* **TASK DIRECTIONS**: Exactly as shown, give the full listing again.

* **COLLECTED MATERIAL**:
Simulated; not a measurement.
{"formula": "Ti2CO", "space_group": "I4_1/amd", "property": "Bader charges", "method": {"name": "r²SCAN, with Bader's analysis of the density", "program": "our DFT code", "known_error": "In our tests on over 100 crystals, our DFT code's and VASP's mean charges of an element differed by 0.01 e in the median, and by about 0.3 e at most, in perchlorates, where our DFT code's match a calculation with all the electrons."}, "notes": ["A Bader charge is not an oxidation state: in a salt it's usually smaller, and in an alloy it also counts how the atoms share the space.", "Our own script averages the atoms' charges, and gives any maximum of the density on a bond between two like atoms of a non-metal or metalloid to those atoms.", "Electrons between the atoms, as in an electride, count as an atom's unless the density has a maximum there."], "caution": "The crystal's structure or ground state is in some doubt; see the notes after the results.", "values": {"mean_charges_e": {"Ti": 1.74, "C": -2.03, "O": -1.45}, "mean_basin_volumes_Å3": {"Ti": 8.2, "C": 12.6, "O": 10.9}}, "structure": {"origin_choice": 2, "cell": {"a": 4.274, "c": 8.729}, "sites": [["Ti", "8e", 0, 0.25, 0.1105], ["C", "4a", 0, 0.75, 0.125], ["O", "4b", 0, 0.25, 0.375]], "relaxed_in": "r²SCAN", "starting_structure": "a calculated one from the Alexandria database"}, "ground_state": {"method": "r²SCAN", "program": "our DFT code", "energy_above_hull_meV_per_atom": 25, "magnetic_order": "none"}, "notes_on_the_results": {"notes": ["The remaining notes are on the crystal's structure and ground state.", "The crystal lies 25 meV per atom above another structure of this formula, one from our own calculations in space group R-3m."]}, "run_times": {"this_property": ["Our DFT code, r²SCAN single point with Bader charges (8 atoms, 1,024 k-points): 12 s on 4 vCPUs (AMD EPYC)."]}}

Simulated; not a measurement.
{"formula": "Pd2PtAu", "space_group": "R-3m", "property": "magnetic ground state among collinear orders", "method": {"name": "r²SCAN", "program": "dft", "known_error": "On metals with no moment on V to Ni or in an f shell in our tests, it told rightly whether a magnet has a net moment or is an antiferromagnet in 4 of 7, gave moments to 7 of 18 that have no magnetic order, and made weak magnets' moments several times too large. Its competing phases and elements may have used any of our builds. Put on one zero, their energies agreed within 0.13 meV per atom in nine of ten, but about one magnetic run in fifty ended in another state."}, "notes": ["The moments are spins alone, and a site's is that within a sphere whose radius is about 0.4 of its atom's shortest bond.", "The values with spin–orbit coupling rest on a further run, with no atom moved and the spins started along c. All the others leave it out."], "caution": "Some of these results are doubtful; see the notes after them.", "structure": {"cell": {"a": 2.803, "c": 27.582}, "sites": [["Pd", "6c", 0, 0, 0.2516], ["Pt", "3a", 0, 0, 0], ["Au", "3b", 0, 0, 0.5]], "relaxed_in": "r²SCAN", "starting_structure": "a calculated one from the Alexandria database"}, "values": {"magnetic_order": "ferromagnetic", "kind_of_order_is_decided_in_this_method": false, "net_moment_μB_per_formula_unit": 0.97, "magnetisation_T": 0.18, "site_moments_μB": {"Pd": 0.3, "Pt": 0.4}, "spin_polarisation_at_fermi_level_percent": -43, "with_spin_orbit": {"sizes_of_spin_moments_μB": {"Pd": 0.0, "Pt": 0.0}, "net_spin_moment_μB_per_formula_unit": 0.0}, "without_it_on_the_same_k_points": {"sizes_of_spin_moments_μB": {"Pd": 0.24, "Pt": 0.27}, "net_spin_moment_μB_per_formula_unit": 0.73}, "list_of_orders": [{"order": "parallel spins", "energy_meV_per_magnetic_atom": 0}, {"order": "spins opposed in all of the Pd–Pd pairs at 4.96 Å", "energy_meV_per_magnetic_atom": 0.6}, {"order": "no moments", "energy_meV_per_magnetic_atom": 2.3}]}, "ground_state": {"method": "r²SCAN", "program": "dft", "energy_above_hull_meV_per_atom": 38}, "notes_on_the_results": {"notes": ["By their coarse meshes of k-points, the list's energies can be several meV off.", "The polarisation is averaged over about 0.1 eV, and is negative since it favours the minority spin.", "The magnetic order is undecided, since the lowest states are too close to rank with confidence. One of them has opposed spins and no net moment, and the values are for another. DFT often gives a metal weak moments that the real one lacks, so this one's may not be real.", "This is the lowest state found from ten collinear starts. The list's distances and energies, per Pd or Pt atom, are from rougher runs with fewer k-points, on the structure relaxed from parallel spins. With the full k-points, and relaxed only where that promised a gain, the best other state lies 1.3 meV per Pd or Pt atom higher.", "Its states at the Fermi level have no value with spin–orbit coupling, since the ground state and the further runs with it and without it don't all have the same net moment, which may or may not be the coupling's doing.", "The moments vanish in a run with spin–orbit coupling, so the magnetic order that is given may exist only without it."]}}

* **RESULT FOR THIS TASK**:
Simulated; not a measurement.
{"formula": "Ti2CO", "space_group": "I4_1/amd", "property": "Bader charges", "method": {"name": "r²SCAN, with Bader's analysis of the density", "program": "our DFT code", "known_error": "In our tests on over 100 crystals, our DFT code's and VASP's mean charges of an element differed by 0.01 e in the median, and by about 0.3 e at most, in perchlorates, where our DFT code's match a calculation with all the electrons."}, "notes": ["A Bader charge is not an oxidation state: in a salt it's usually smaller, and in an alloy it also counts how the atoms share the space.", "Our own script averages the atoms' charges, and gives any maximum of the density on a bond between two like atoms of a non-metal or metalloid to those atoms.", "Electrons between the atoms, as in an electride, count as an atom's unless the density has a maximum there."], "caution": "The crystal's structure or ground state is in some doubt; see the notes after the results.", "values": {"mean_charges_e": {"Ti": 1.74, "C": -2.03, "O": -1.45}, "mean_basin_volumes_Å3": {"Ti": 8.2, "C": 12.6, "O": 10.9}}, "structure": {"origin_choice": 2, "cell": {"a": 4.274, "c": 8.729}, "sites": [["Ti", "8e", 0, 0.25, 0.1105], ["C", "4a", 0, 0.75, 0.125], ["O", "4b", 0, 0.25, 0.375]], "relaxed_in": "r²SCAN", "starting_structure": "a calculated one from the Alexandria database"}, "ground_state": {"method": "r²SCAN", "program": "our DFT code", "energy_above_hull_meV_per_atom": 25, "magnetic_order": "none"}, "notes_on_the_results": {"notes": ["The remaining notes are on the crystal's structure and ground state.", "The crystal lies 25 meV per atom above another structure of this formula, one from our own calculations in space group R-3m."]}, "run_times": {"this_property": ["Our DFT code, r²SCAN single point with Bader charges (8 atoms, 1,024 k-points): 12 s on 4 vCPUs (AMD EPYC)."]}}

Simulated; not a measurement.
{"formula": "Pd2PtAu", "space_group": "R-3m", "property": "magnetic ground state among collinear orders", "method": {"name": "r²SCAN", "program": "dft", "known_error": "On metals with no moment on V to Ni or in an f shell in our tests, it told rightly whether a magnet has a net moment or is an antiferromagnet in 4 of 7, gave moments to 7 of 18 that have no magnetic order, and made weak magnets' moments several times too large. Its competing phases and elements may have used any of our builds. Put on one zero, their energies agreed within 0.13 meV per atom in nine of ten, but about one magnetic run in fifty ended in another state."}, "notes": ["The moments are spins alone, and a site's is that within a sphere whose radius is about 0.4 of its atom's shortest bond.", "The values with spin–orbit coupling rest on a further run, with no atom moved and the spins started along c. All the others leave it out."], "caution": "Some of these results are doubtful; see the notes after them.", "structure": {"cell": {"a": 2.803, "c": 27.582}, "sites": [["Pd", "6c", 0, 0, 0.2516], ["Pt", "3a", 0, 0, 0], ["Au", "3b", 0, 0, 0.5]], "relaxed_in": "r²SCAN", "starting_structure": "a calculated one from the Alexandria database"}, "values": {"magnetic_order": "ferromagnetic", "kind_of_order_is_decided_in_this_method": false, "net_moment_μB_per_formula_unit": 0.97, "magnetisation_T": 0.18, "site_moments_μB": {"Pd": 0.3, "Pt": 0.4}, "spin_polarisation_at_fermi_level_percent": -43, "with_spin_orbit": {"sizes_of_spin_moments_μB": {"Pd": 0.0, "Pt": 0.0}, "net_spin_moment_μB_per_formula_unit": 0.0}, "without_it_on_the_same_k_points": {"sizes_of_spin_moments_μB": {"Pd": 0.24, "Pt": 0.27}, "net_spin_moment_μB_per_formula_unit": 0.73}, "list_of_orders": [{"order": "parallel spins", "energy_meV_per_magnetic_atom": 0}, {"order": "spins opposed in all of the Pd–Pd pairs at 4.96 Å", "energy_meV_per_magnetic_atom": 0.6}, {"order": "no moments", "energy_meV_per_magnetic_atom": 2.3}]}, "ground_state": {"method": "r²SCAN", "program": "dft", "energy_above_hull_meV_per_atom": 38}, "notes_on_the_results": {"notes": ["By their coarse meshes of k-points, the list's energies can be several meV off.", "The polarisation is averaged over about 0.1 eV, and is negative since it favours the minority spin.", "The magnetic order is undecided, since the lowest states are too close to rank with confidence. One of them has opposed spins and no net moment, and the values are for another. DFT often gives a metal weak moments that the real one lacks, so this one's may not be real.", "This is the lowest state found from ten collinear starts. The list's distances and energies, per Pd or Pt atom, are from rougher runs with fewer k-points, on the structure relaxed from parallel spins. With the full k-points, and relaxed only where that promised a gain, the best other state lies 1.3 meV per Pd or Pt atom higher.", "Its states at the Fermi level have no value with spin–orbit coupling, since the ground state and the further runs with it and without it don't all have the same net moment, which may or may not be the coupling's doing.", "The moments vanish in a run with spin–orbit coupling, so the magnetic order that is given may exist only without it."]}}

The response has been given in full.